Task details:
Retype the records below from their first line through the line containing "2.003 10⁵ m/s |", and include nothing else.

=== Section Start ===

First-principles data

| formula | space group | system | experiment | theory | remark | result |
|---|---|---|---|---|---|---|
| TiTe2 | - | 2D sheet | - | r2SCAN | - | density of states within about 0.2 eV of the Fermi level 0.415 states/eV per atom |
| PtPdGeSi | Pm, #6 | - | - | AM05 | - | density of states within about 0.2 eV of the Fermi level 0.261 states/eV per atom |
| Ni4FeGa5 | P4/mmm | - | - | PBEsol | - | density of states within about 0.2 eV of the Fermi level 0.487 states/eV per atom |
| PuSe2 | P4/nmm, #129 | - | - | r2SCAN | - | density of states within about 0.2 eV of the Fermi level 0.649 states/eV per atom; spin polarisation near the Fermi level 77.18 %; largest spin moment on one atom 5.018 μB |
| U2Zr | P6/mmm | - | - | PBEsol | - | density of states within about 0.2 eV of the Fermi level 1.977 states/eV per atom; mean Fermi velocity 2.003 10⁵ m/s |
| MoCoNi2Si5 | Imm2, #44 | -1% equibiaxial strain in (100) | - | PBEsol | - | density of states within about 0.2 eV of the Fermi level 0.549 states/eV per atom; energy relative to the unstrained cell 2.888 meV/atom; mean in-plane stress, positive in tension -3.448 GPa |
| MnS2 | P-3m1, #164 | +3.6% equibiaxial strain in (0001) | unstrained MnS2 (Pa-3): ordered moment 5 μB (for Mn, 4.2 K) | MVS | - | density of states within about 0.2 eV of the Fermi level 0.210 states/eV per atom; mean Fermi velocity 4.107 10⁵ m/s; spin polarisation near the Fermi level 84.12 %; largest spin moment on one atom 3.427 μB |
| Zr4HfC4 | I4/m | - | - | HISS+SOC | - | density of states within about 0.2 eV of the Fermi level 0.212 states/eV per atom |
| BaZnSb2 | I4/mmm, #139 | - | - | HSE06 | - | density of states within about 0.2 eV of the Fermi level 0.109 states/eV per atom |
| Pd2Se3 | R-3m, #166 | at the lattice parameters of Pd2Te3 | - | r²SCAN+rVV10 | - | density of states within about 0.2 eV of the Fermi level 0.663 states/eV per atom; elastic constant C11 26.81 GPa; elastic constant C12 -6.18 GPa; elastic constant C13 -25.81 GPa; elastic constant C33 -25.94 GPa; elastic constant C44 4.62 GPa |
| Ca2ZnSb2 | C2/m | - | - | vdW-DF-C09 | - | density of states within about 0.2 eV of the Fermi level 0.123 states/eV per atom |
| Zr4Ir2Co | R-3m | -2% biaxial strain in the (0001) plane | - | r2SCAN | - | density of states within about 0.2 eV of the Fermi level 0.526 states/eV per atom; spin polarisation near the Fermi level 28.03 %; largest spin moment on one atom 1.460 μB |
| Mg2InO4 | I4/mmm, #139 | - | - | PBEsol | - | density of states within about 0.2 eV of the Fermi level 0.864 states/eV per atom |
| TiReSe4 | - | 2D sheet | - | PBEsol | - | density of states within about 0.2 eV of the Fermi level 0.433 states/eV per atom |
| TcCuF6 | R-3, #148 | -1.5% equibiaxial strain in (0001) | - | r2SCAN | doubtful: the average over energy may be far from the value at the Fermi level itself, and can even change the other way | density of states within about 0.2 eV of the Fermi level 1.466 states/eV per atom |
| Co2PdAl4 | Imm2, #44 | - | - | r2SCAN | - | density of states within about 0.2 eV of the Fermi level 0.480 states/eV per atom; shear modulus (Hill average) 55.98 GPa; Young's modulus (Hill average) 149.1 GPa; Poisson's ratio (Hill average) 0.332; longitudinal speed of sound in a polycrystal 6.099 km/s; transverse speed of sound in a polycrystal 3.059 km/s |
| V3CuN | Pm-3m | - | - | WC | - | density of states within about 0.2 eV of the Fermi level 1.037 states/eV per atom |
| Zr2V2B3 | C2/m, #12 | at the lattice parameters of Zr2V2C3 | - | LDA | - | density of states within about 0.2 eV of the Fermi level 0.820 states/eV per atom |
| Zr6GeP2 | P-62m, #189 | - | - | r²SCAN+SOC | - | density of states within about 0.2 eV of the Fermi level 0.286 states/eV per atom |
| V6Cu3Ag | Amm2, #38 | -1% equibiaxial strain in (100) | - | r2SCAN | - | density of states within about 0.2 eV of the Fermi level 0.738 states/eV per atom; energy relative to the unstrained cell 2.790 meV/atom; mean in-plane stress, positive in tension -3.399 GPa |
| Zr2AlO | P6_3/mmc, #194 | - | - | PBEsol | - | density of states within about 0.2 eV of the Fermi level 0.652 states/eV per atom; shear modulus (Hill average) 78.66 GPa; Young's modulus (Hill average) 200.7 GPa; elastic constant C11 235.2 GPa; elastic constant C12 76.34 GPa; elastic constant C13 122.7 GPa |
| Co4PtNi | P-6m2, #187 | - | - | LDA | - | density of states within about 0.2 eV of the Fermi level 0.817 states/eV per atom; spin polarisation near the Fermi level -58.51 %; largest spin moment on one atom 1.709 μB; magnetocrystalline anisotropy (positive for an easy axis) 0.065 meV/atom; magnetocrystalline anisotropy per volume (positive for an easy axis) 0.942 MJ/m³; orbital moment of the most magnetic element 0.071 μB |
| NbWCN | Pm, #6 | - | - | PBEsol | - | density of states within about 0.2 eV of the Fermi level 0.300 states/eV per atom |
| L10 NiPt | P4/mmm | +1.2% biaxial strain in the (100) plane | unstrained Ni0.5Pt0.5 (alloy, Fm-3m): ordered moment 0.28 μB (for Ni, magnetic diffuse neutron scattering) | PBEsol | - | density of states within about 0.2 eV of the Fermi level 1.552 states/eV per atom; mean Fermi velocity 3.096 10⁵ m/s; spin polarisation near the Fermi level -45.49 %; largest spin moment on one atom 0.687 μB; energy relative to the unstrained cell 4.746 meV/atom; mean in-plane stress, positive in tension 4.855 GPa |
First-principles data

Task: estimate the SevenNet-0+D3(BJ) (machine-learned potential) result for the (001) surface of SnGeO4 (P21/c) (10.2 Å film).
Answer: E_surf 1.53 J/m^2

Task: estimate the PBE result for Sn₂SiGeO₈ (Immm).
Answer: directionally averaged hole effective mass (harmonic mean) 1.408 m0, polycrystalline shear modulus in the Voigt-Reuss-Hill approximation 108.0 GPa, aggregate Young's modulus Y (VRH) 275.3 GPa, maximum zone-centre phonon frequency ω_max of the modelled cell 773.1 cm⁻¹ and mixing energy relative to SnGeO₄ and SnSiO₄ in the Cmmm structure 3.166 meV per atom

As measured, NiFe (alloy, Fm-3m) has a saturation moment per atom of 1.64 μB (magnetic induction).
Task: estimate the PW91 result for tetrataenite (NiFe).
Answer: magnetization M 1.57 μ_B/atom

Task: estimate the PBEsol result for BiSbTe₄ (C2/m).
Answer: minimum nearest-neighbour distance 3.044 Å

Task: estimate the PBE result for a (110)-oriented HgNa₂O₂ surface (I4/mmm) (7.4 Å slab).
Answer: mean NN distance 2.144 Å, z_max − z_min of the slab's atomic positions 5.101 Å and minimum nearest-neighbour distance 2.008 Å

Task: estimate the PET-OMat-S (machine-learned potential) result for In_Zn in ordered Mg₀.₆Zn₀.₄O (Immm) (1/10 substitution).
Answer: substitutional energy 1.45 eV

Q: What does PBE give for a (100)-oriented ferroelectric orthorhombic HfO₂ surface (7.9 Å slab)?
A: The VBM depth below vacuum is 7.05 eV.

Q: What does r²SCAN give for N substituting for C (site 5 of 6) in NbSiC2 (P3m1) (1 in 18)?
A: The density of states within about 0.4 eV of the Fermi energy is 0.162 states/eV per atom.

Q: What does PET-OMAD-S (machine-learned potential) give for a (010)-oriented ordered W₀.₈Mo₀.₂ surface (Fmmm) (9.0 Å slab)?
A: The E_surf is 3.38 J/m^2.

Task: estimate the MACE-MPA-0 (machine-learned potential) result for ordered Sr₀.₅Ca₀.₅Cl₂ (R3̄m).
Answer: polycrystalline shear modulus in the Voigt-Reuss-Hill approximation 10.87 GPa, aggregate Young's modulus Y (VRH) 29.86 GPa, C11 54.27 GPa, C12 29.67 GPa, C13 35.07 GPa and C33 47.25 GPa

Task: estimate the PBEsol result for a (101̄0)-oriented 2H-NbLiS₂ surface (8.7 Å slab).
Answer: mean NN distance 2.450 Å, z_max − z_min of the slab's atomic positions 7.723 Å and minimum nearest-neighbour distance 2.411 Å

Q: What does PBEsol give for ScLaO₃ (P2₁/m) (remark: doubtful)?
A: The directionally averaged hole effective mass (harmonic mean) is 2.280 m0.

Q: What does PBE give for the (100) surface of In3PSb2 (I-4m2) (4.5 Å film)?
A: The conduction band minimum below the vacuum level is 4.01 eV.

Q: What does PBE give for neutral V_Mg (site 2 of 2) in SnMg₂SiN₄ (I4̄) (32-atom supercell)?
A: The mean outward relaxation of the nearest neighbours around the defect is 0.198 Å and the maximum host-atom displacement Δr_max is 0.199 Å.

Q: What does LDA give for a (001)-oriented SnCuNi₂ surface (Cmcm) (4.3 Å slab) (remark: doubtful: it includes the strain energy of another functional's geometry)?
A: The E_surf is 1.56 J/m^2.

Q: What does PBE give for the (001) surface plane of low cristobalite (SiO₂) (10.7 Å slab)?
A: The mean NN distance is 1.600 Å, the z_max − z_min of the slab's atomic positions is 9.862 Å and the minimum nearest-neighbour distance is 1.523 Å.

Q: What does PBE give for ZrBaO₃ (I4/mcm)?
A: The a is 5.990 Å and the c-axis length is 8.474 Å.

Measurements on CdTe (cubic, F-43m) find an electron affinity of 4.28 eV.
Task: estimate the PBE result for a (110)-oriented zinc-blende CdTe surface (9.3 Å slab).
Answer: conduction band minimum below the vacuum level 3.95 eV

Experimentally, In0.6Al0.4P (alloy, P63mc) has a band gap of 2.23 eV (nanostructure, 300 K, photoluminescence).
Task: estimate the revPBE+D3(BJ) result for neutral V_P (site 3 of 5) in ordered In₀.₆Al₀.₄P (Cm) (30-atom supercell) (remark: doubtful).
Answer: calculated largest eigenvalue gap in the neighborhood of the Fermi level 0.410 eV

Task: estimate the rev-vdW-DF2 result for a 2D sheet of FeC₂N₂S₂ (C2/m) (1 ML).
Answer: magnetization M 0.57 μ_B/atom

Task: estimate the LDA result for neutral V_P (site 5 of 5) in AlGa₂In₂P₅ (Cm) (30-atom supercell) (remark: doubtful).
Answer: net spin magnetic moment per cell 0.371 μB and maximum site-projected spin moment 0.028 μB

Q: What does PBEsol give for neutral Bᵢ in C15 Rh₂Y (24-atom supercell)?
A: The density of states within about 0.4 eV of the Fermi energy is 0.711 states/eV per atom.

Q: What does r²SCAN give for Mo_Mn in Mn (Fm3̄m) (12.5% Mo doping) (remark: doubtful: the cells may be in different spin or electronic states, so their differences needn't come from the stated change)?
A: The density of states within about 0.4 eV of the Fermi energy is 0.906 states/eV per atom, the spin polarisation near the Fermi level is -27.73 %, the net spin magnetic moment per cell is 21.03 μB and the maximum site-projected spin moment is 3.395 μB.

Q: What does PBE give for neutral V_Ga (site 1 of 4) in ordered Ga₀.₈Al₀.₂As (Cm) (30 atoms per supercell, pure elements as reference)?
A: The ΔEf is 3.40 eV.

Simulation summary

According to HSE06, NaGaAs [C2/m] (biaxial ε∥ = -3%, (001) plane) has a largest As–ligand distance in the first coordination shell of 3.068 angstrom and an out-of-plane strain ε⊥ for the (001) orientation of 2.808 %.
At the HSE06 level, ordered Ga0.25Al0.75As0.5P0.25Sb0.25 [Pm] (biaxial ε∥ = -0.5%, (001) plane) shows a largest As–ligand distance in the first coordination shell of 2.516 angstrom and an out-of-plane strain ε⊥ for the (001) orientation of 0.248 %.
At the r²SCAN level, ordered In0.5Al0.5As0.5Sb0.5 [Pmm2] (biaxial ε∥ = -2.4%, (100) plane) shows a largest As–ligand distance in the first coordination shell of 2.626 angstrom and an out-of-plane strain ε⊥ for the (100) orientation of 1.677 %.
According to r²SCAN, La4PAsSb2 [P2/m] (+0.5% uniaxial strain along [001]) has a largest As–ligand distance in the first coordination shell of 3.118 angstrom and an avg. transverse strain εT of -0.141 %.
At the r²SCAN level, Ga3AlNAs3 [Pm] (biaxial ε∥ = +1%, (001) plane) shows a largest As–ligand distance in the first coordination shell of 2.557 angstrom and an out-of-plane strain ε⊥ for the (001) orientation of -0.551 %.
At the HSE06+D3 level, AsCl2Br [P1] (under 8 GPa) shows a largest As–ligand distance in the first coordination shell of 2.349 angstrom and a relative change in volume ΔV/V0 of -37.79 %.
At the r²SCAN level, CuPb2As3 [Cc] (-1.5% biaxial strain in the (010) plane) shows a largest As–ligand distance in the first coordination shell of 2.368 angstrom and an out-of-plane strain ε⊥ for the (010) orientation of 1.282 %.
At the HSE06 level, In3AlSb2As2 [C2] (at 2 GPa) shows a largest As–ligand distance in the first coordination shell of 2.635 angstrom and a relative change in volume ΔV/V0 of -3.375 %.
According to r²SCAN, B3AlP3As [Amm2] (at 4.5 GPa) has a largest As–ligand distance in the first coordination shell of 2.247 angstrom and a relative change in volume ΔV/V0 of -3.282 %.
At the HSE06 level, ordered In0.25Ga0.5Al0.25As [Pmm2] (biaxial ε∥ = +1.6%, (001) plane) shows a largest As–ligand distance in the first coordination shell of 2.622 angstrom and an out-of-plane strain ε⊥ for the (001) orientation of -1.496 %.
At the r²SCAN level, B4AlSb3As2 [Imm2] (+0.75% uniaxial strain along [001]) shows a largest As–ligand distance in the first coordination shell of 2.198 angstrom and an avg. transverse strain εT of -0.167 %.
According to r²SCAN, Al4NP2As [Pmm2] (+0.5% uniaxial strain along [001]) has a largest As–ligand distance in the first coordination shell of 2.395 angstrom.
At the r²SCAN level, Ga2AlP2As [Imm2] (biaxial ε∥ = +2%, (010) plane) shows a largest As–ligand distance in the first coordination shell of 2.465 angstrom and an out-of-plane strain ε⊥ for the (010) orientation of -0.969 %.
At the r²SCAN level, ordered Ga0.25Al0.75P0.25As0.75 [Amm2] shows a largest As–ligand distance in the first coordination shell of 2.465 angstrom.
At the r²SCAN level, ordered In0.2Al0.8Sb0.2As0.8 [Imm2] (biaxial ε∥ = +1%, (001) plane) shows a largest As–ligand distance in the first coordination shell of 2.631 angstrom and an out-of-plane strain ε⊥ for the (001) orientation of -0.997 %.
According to r²SCAN, NbAs2 [C2/m] (-3% biaxial strain in the (100) plane) has a largest As–ligand distance in the first coordination shell of 3.101 angstrom and an out-of-plane strain ε⊥ for the (100) orientation of 1.736 %.
At the r²SCAN level, In2Ga2AsP2Sb [P2] (at 1.5 GPa) shows a largest As–ligand distance in the first coordination shell of 2.605 angstrom and a relative change in volume ΔV/V0 of -2.198 %.
According to r²SCAN, ordered InP0.25As0.25Sb0.5 [Pmm2] has a largest As–ligand distance in the first coordination shell of 2.672 angstrom.
At the HSE06 level, ordered Ga0.4Al0.6As0.6Sb0.4 [Imm2] (biaxial ε∥ = +3%, (001) plane) shows a largest As–ligand distance in the first coordination shell of 2.530 angstrom and an out-of-plane strain ε⊥ for the (001) orientation of -2.820 %.
At the r²SCAN level, MoAs2 [C2/m] (biaxial ε∥ = -0.8%, (001) plane) shows a largest As–ligand distance in the first coordination shell of 2.926 angstrom and an out-of-plane strain ε⊥ for the (001) orientation of 0.498 %.
At the HSE06 level, Cs2Al2As2S [C2/m] (at 2 GPa) shows a largest As–ligand distance in the first coordination shell of 2.491 angstrom and a relative change in volume ΔV/V0 of -6.235 %.
At the r²SCAN level, ordered In0.25Al0.5Ga0.25As0.5Sb0.5 [Pm] (biaxial ε∥ = +0.75%, (010) plane) shows a largest As–ligand distance in the first coordination shell of 2.633 angstrom and an out-of-plane strain ε⊥ for the (010) orientation of -0.460 %.
According to r²SCAN, Al3NPAs [Imm2] (under 2.5 GPa) has a largest As–ligand distance in the first coordination shell of 2.370 angstrom and a relative change in volume ΔV/V0 of -2.227 %.
At the HSE06 level, ordered In0.25Ga0.75As [Pmm2] (biaxial ε∥ = -1%, (010) plane) shows a largest As–ligand distance in the first coordination shell of 2.615 angstrom and an out-of-plane strain ε⊥ for the (010) orientation of 0.580 %.
According to HSE06, ordered In0.75Ga0.25P0.75As0.25 [Pm] (under 2 GPa) has a largest As–ligand distance in the first coordination shell of 2.612 angstrom and a relative change in volume ΔV/V0 of -2.670 %.
At the r²SCAN level, Ga2TaAsO8 [Cmmm] shows a largest As–ligand distance in the first coordination shell of 1.859 angstrom.
At the r²SCAN+D3(BJ) level, monoclinic As2Se3 [P21/c] (-3% uniaxial strain along [001]) shows a largest As–ligand distance in the first coordination shell of 2.435 angstrom and an avg. transverse strain εT of 1.405 %.
At the r²SCAN level, Cs2AuAs [Cmcm] (at 6 GPa) shows a largest As–ligand distance in the first coordination shell of 2.478 angstrom and a relative change in volume ΔV/V0 of -18.59 %.
According to r²SCAN, Al3PAsSb [C2221] has a largest As–ligand distance in the first coordination shell of 2.488 angstrom.
At the r²SCAN level, ordered In0.75Al0.25Sb0.75As0.25 [Cm] (-0.5% uniaxial strain parallel to [100]) shows a largest As–ligand distance in the first coordination shell of 2.682 angstrom and an avg. transverse strain εT of 0.133 %.
According to r²SCAN, Al4NAs3 [Amm2] (biaxial ε∥ = +3%, (010) plane) has a largest As–ligand distance in the first coordination shell of 2.508 angstrom and an out-of-plane strain ε⊥ for the (010) orientation of -1.526 %.
According to HSE06, Sr3Al2As3P [C2] (+2.4% uniaxial strain along [100]) has a largest As–ligand distance in the first coordination shell of 2.532 angstrom and an avg. transverse strain εT of -0.533 %.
Calculated properties

[DFT-LDA] t-phase (P42/nmc) ZrO2 with La and Ga dopants on 6.25% and 6.25% of the cation sites and compensating vacancies on 3.12% of the O sublattice, no applied stress, one SQS realization with cell contents Zr28La2Ga2O62 (remark: not checked against measurements): pseudocubic lattice parameter, shortest axis = 5.065 Å, intermediate axis length of the pseudocubic unit cell = 5.107 Å, pseudocubic long-axis length = 5.108 Å
[r2SCAN meta-GGA] non-polar orthorhombic (Pbcn) Hf0.5Zr0.5O2 with Te on 12.5% of the cation sites, stress-free, one quasi-random Hf14Zr14Te4O64 cell (remark: not checked against measurements): pseudocubic lattice parameter, shortest axis = 5.022 Å, intermediate axis length of the pseudocubic unit cell = 5.236 Å, pseudocubic long-axis length = 5.668 Å
[r²SCAN+rVV10] antipolar orthorhombic Pbca ZrO2 with a barium cation fraction of 3.12% and a compensating oxygen-vacancy concentration of 1.56% of O sites, lattice-matched to the polar phase's (111) plane under 0% biaxial strain, own minimum-energy orientation, cation disorder from a single Zr31BaO63 SQS (remark: not checked against measurements): pseudocubic lattice parameter, shortest axis = 5.050 Å, intermediate axis length of the pseudocubic unit cell = 5.119 Å, pseudocubic long-axis length = 5.287 Å
[r²SCAN+rVV10] vacancy-compensated Y-doped ZrO2 (monoclinic, P21/c) with 12.5% Y on cation sites and 3.12% vacancies on O sites, lattice-matched to the polar phase's (111) plane under +2% biaxial strain, own minimum-energy orientation, cation disorder from a single Zr28Y4O62 SQS (remark: not checked against measurements): pseudocubic lattice parameter, shortest axis = 5.042 Å, intermediate axis length of the pseudocubic unit cell = 5.170 Å, pseudocubic long-axis length = 5.357 Å
[r2SCAN meta-GGA] antipolar Pbca phase of Hf0.5Zr0.5O2 with 6.25% of the cations replaced by La, another 6.25% by Ga and 3.12% of the O atoms removed for charge compensation, no applied stress, one SQS realization with cell contents Hf14Zr14La2Ga2O62 (remark: not checked against measurements): pseudocubic lattice parameter, shortest axis = 5.065 Å, intermediate axis length of the pseudocubic unit cell = 5.136 Å, pseudocubic long-axis length = 5.229 Å
[r²SCAN+rVV10] Tm-doped, O-deficient tetragonal ZrO2 (P42/nmc) with Tm on 12.5% of cation sites and compensating vacancies on 3.12% of O sites, no applied stress, one SQS realization with cell contents Zr28Tm4O62 (remark: not checked against measurements): pseudocubic lattice parameter, shortest axis = 5.113 Å, intermediate axis length of the pseudocubic unit cell = 5.119 Å, pseudocubic long-axis length = 5.155 Å
[r2SCAN meta-GGA] tetragonal (P42/nmc) HfO2 with Mg on 3.12% of the cation sites and compensating vacancies on 1.56% of the O sites, clamped to the polar phase's (001) plane at -1% biaxial strain, in its own lowest orientation, one quasi-random Hf31MgO63 cell (remark: not checked against measurements; the tetragonal cell is distorted, and is tetragonal only on average): pseudocubic lattice parameter, shortest axis = 4.977 Å, intermediate axis length of the pseudocubic unit cell = 5.125 Å, pseudocubic long-axis length = 5.187 Å
[r²SCAN+rVV10] ZrO2 in the tetragonal P42/nmc structure with Gd replacing 6.25% of the cations and F replacing 3.12% of the anions, no applied stress, one SQS realization with cell contents Zr30Gd2O62F2 (remark: not checked against measurements): pseudocubic lattice parameter, shortest axis = 5.107 Å, intermediate axis length of the pseudocubic unit cell = 5.116 Å, pseudocubic long-axis length = 5.217 Å
[DFT-LDA] polar orthorhombic (Pca21) HfO2 with Ti on 6.25% of the cation sites, clamped to the polar phase's (111) plane at -3% biaxial strain, in its own lowest orientation, one quasi-random Hf30Ti2O64 cell (remark: not checked against measurements): pseudocubic lattice parameter, shortest axis = 4.913 Å, intermediate axis length of the pseudocubic unit cell = 4.925 Å, pseudocubic long-axis length = 5.103 Å
[DFT (PBEsol)] baddeleyite-type (P21/c) Hf0.5Zr0.5O2 with 1.56% of O sites left empty and no charge compensation of the vacancies, no applied stress, one SQS realization with cell contents Hf16Zr16O63 (remark: not checked against measurements): pseudocubic lattice parameter, shortest axis = 5.110 Å, intermediate axis length of the pseudocubic unit cell = 5.197 Å, pseudocubic long-axis length = 5.272 Å
[DFT (PBEsol)] Y-doped polar orthorhombic ZrO2 (Pca2₁) with Y on 6.25% of cation sites and charge-compensating vacancies on 1.56% of O sites, lattice-matched to the polar phase's (001) plane under +1% biaxial strain, own minimum-energy orientation, cation disorder from a single Zr30Y2O63 SQS (remark: not checked against measurements): pseudocubic lattice parameter, shortest axis = 5.040 Å, intermediate axis length of the pseudocubic unit cell = 5.116 Å, pseudocubic long-axis length = 5.318 Å
[DFT (PBEsol)] monoclinic (P21/c) Hf0.25Zr0.75O2 with Y on 12.5% of the cation sites and compensating vacancies on 3.12% of the O sites, stress-free, one quasi-random Zr21Hf7Y4O62 cell (remark: not checked against measurements): pseudocubic lattice parameter, shortest axis = 5.167 Å, intermediate axis length of the pseudocubic unit cell = 5.215 Å, pseudocubic long-axis length = 5.317 Å
[DFT-LDA] t-phase (P42/nmc) HfO2 with Al and Ce dopants on 6.25% and 3.12% of the cation sites and compensating vacancies on 1.56% of the O sublattice, no applied stress, one SQS realization with cell contents Hf29Al2CeO63 (remark: not checked against measurements; the tetragonal cell is distorted, and is tetragonal only on average): pseudocubic lattice parameter, shortest axis = 5.009 Å, intermediate axis length of the pseudocubic unit cell = 5.028 Å, pseudocubic long-axis length = 5.117 Å
[DFT-LDA] Hf0.5Zr0.5O2:Ge (Pca2₁, Ge on 6.25% of cation sites), lattice-matched to the polar phase's (111) plane under 0% biaxial strain, own minimum-energy orientation, cation disorder from a single Hf15Zr15Ge2O64 SQS (remark: not checked against measurements): pseudocubic lattice parameter, shortest axis = 4.968 Å, intermediate axis length of the pseudocubic unit cell = 4.996 Å, pseudocubic long-axis length = 5.221 Å
[HSE06 hybrid DFT] vacancy-compensated Cd-doped HfO2 (monoclinic, P21/c) with 6.25% Cd on cation sites and 3.12% vacancies on O sites, no applied stress, one SQS realization with cell contents Hf30Cd2O62 (remark: not checked against measurements): pseudocubic lattice parameter, shortest axis = 5.146 Å, intermediate axis length of the pseudocubic unit cell = 5.164 Å, pseudocubic long-axis length = 5.319 Å
[DFT-LDA] Si-doped m-Hf0.5Zr0.5O2 (space group P21/c), 3.12 cat.% Si, with uncompensated O vacancies at 3.12% of O sites, no applied stress, one SQS realization with cell contents Zr16Hf15SiO62 (remark: not checked against measurements): pseudocubic lattice parameter, shortest axis = 5.068 Å, intermediate axis length of the pseudocubic unit cell = 5.160 Å, pseudocubic long-axis length = 5.213 Å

=== Section End ===

Output below:
First-principles data

| formula | space group | system | experiment | theory | remark | result |
|---|---|---|---|---|---|---|
| TiTe2 | - | 2D sheet | - | r2SCAN | - | density of states within about 0.2 eV of the Fermi level 0.415 states/eV per atom |
| PtPdGeSi | Pm, #6 | - | - | AM05 | - | density of states within about 0.2 eV of the Fermi level 0.261 states/eV per atom |
| Ni4FeGa5 | P4/mmm | - | - | PBEsol | - | density of states within about 0.2 eV of the Fermi level 0.487 states/eV per atom |
| PuSe2 | P4/nmm, #129 | - | - | r2SCAN | - | density of states within about 0.2 eV of the Fermi level 0.649 states/eV per atom; spin polarisation near the Fermi level 77.18 %; largest spin moment on one atom 5.018 μB |
| U2Zr | P6/mmm | - | - | PBEsol | - | density of states within about 0.2 eV of the Fermi level 1.977 states/eV per atom; mean Fermi velocity 2.003 10⁵ m/s |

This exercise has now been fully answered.